• **Problem details**: In the passage about Dacia Maraini, in which countries has Passi Affrettati been staged or performed?

• **Document passage**:
= Beginning of Section =

Nominated for the Nobel Prize for Literature 2012 Man Booker International Prize Finalist 2011.

Childhood

Dacia Maraini spent her early childhood in Japan where her father – Fosco Maraini, the famous ethnologist was working on a research project. The family were confined to a concentration camp in Japan during the final years of the war, due to her parents’ anti-fascist views, When Dacia and her family left Japan they went to live in Sicily, at her mother’s (the painter Topazia Alliata) ancestral home. Dacia studied in Palermo, Florence and Rome, where she began her career writing articles in literary magazines.

Current

Passi Affrettati (Hurried Steps). As well as being staged in Italy, the UK and Australia, it has been performed in France by the company Talon Rouge (Dir. Catherine Javaloyes) and in Spain by the company Crit (Dir. Dacia Maraini).

= End of Section =

• **Dataset**:
= Beginning of Section =

Q: What does PET-OMAD-S (machine-learned potential) give for K2SiH6 [P-3m1]?
A: The elastic constant C44 is 12.29 GPa, the Poisson's ratio (Hill average) is 0.192, the longitudinal speed of sound in a polycrystal is 4.757 km/s, the transverse speed of sound in a polycrystal is 2.937 km/s and the elastic Debye temperature is 422.9 K.

Q: What does GGA-PBEsol give for O substituting for F (2-fold site) in AgBF5 [P4/n] (5% O)?
A: The density of states within about 0.4 eV of the Fermi level is 0.271 states/eV per atom.

Task: estimate the r2SCAN+D3(BJ) result for a neutral C vacancy in Sc8C3NS3 [R-3m] (30-atom cell).
Answer: density of states within about 0.4 eV of the Fermi level 0.376 states/eV per atom

Task: estimate the GGA-PBEsol result for the (110) surface of LaPtAuGa2 [P4/nmm] (6.6 Å film).
Answer: density of states within about 0.2 eV of the Fermi level 0.729 states/eV per atom

Q: What does TM give for a (001)-cut slab of ScZnIn2 (approximately 7 Å in thickness, {0001}-oriented in the parent hexagonal frame, mercury in place of the outermost indium)?
A: The work function is 3.95 eV.

Q: What does r²SCAN give for the (110) surface of AgInBi [F-43m] (4.8 Å film) (remark: doubtful)?
A: The density of states within about 0.2 eV of the Fermi level is 0.558 states/eV per atom.

Task: estimate the GGA-PBEsol result for titanite-type CaGe2O5 [C2/c].
Answer: lattice constant a 6.559 Å, lattice constant b 8.797 Å and lattice constant c 6.895 Å

Q: What does r²SCAN give for Ta2W3Mo2 [C2/m]?
A: The lattice constant a is 9.585 Å, the lattice constant b is 4.512 Å, the lattice constant c is 5.311 Å and the β of the conventional cell is 96.04 °.

Task: estimate the PET-OMat-S (machine-learned potential) result for a neutral vacant Sn site (VSn) in Pt9Sn2Bi [P4/mmm] (vs. pure elements, 24 atoms/cell).
Answer: formation energy 1.95 eV

Q: What does PET-OMAD-S (machine-learned potential) give for the (10-10) surface of Ca3RhGa3Ge2 [P-62m] (17.8 Å film)?
A: The surface energy is 0.92 J/m2.

Q: What does r²SCAN give for Pb on the Ga site (PbGa) in CoGaSn [F-43m] (on 1 of 8 sublattice sites)?
A: The substitution energy is 1.21 eV.

Q: What does LDA+U give for Ta on the W site (TaW) in WOCl4 [I4] (on 1 of 5 sublattice sites)?
A: The calculated widest gap near the Fermi level is 1.696 eV and the calculated gap between filled and empty levels is 0.000 eV.

Q: What does GGA-PBEsol give for AgHg2BSe4 [I-4]?
A: The elastic constant C44 is 23.94 GPa, the Poisson's ratio (Hill average) is 0.368, the longitudinal speed of sound in a polycrystal is 3.462 km/s, the transverse speed of sound in a polycrystal is 1.584 km/s and the elastic Debye temperature is 185.3 K.

Q: What does HSE give for a Ti2TaNi2Al5(100) slab [P4/mbm] (slab thickness = 17.2 Å)?
A: The calculated band gap is 0.00 eV.

Task: estimate the HSE result for a CrFe2Pd8(100) slab [C2/m] (slab thickness = 13.2 Å) (remark: not the ground state).
Answer: density of states within about 0.2 eV of the Fermi level 0.284 states/eV per atom, spin polarisation near the Fermi level -28.73 % and largest spin moment on one atom 3.769 μB

Task: estimate the r2SCAN+D3(BJ) result for ZrSn4Se10 [P-3m1].
Answer: lattice constant a 3.818 Å and lattice constant c 31.07 Å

= End of Section =

• **Exercise solution**: Italy, the UK, Australia, France, Spain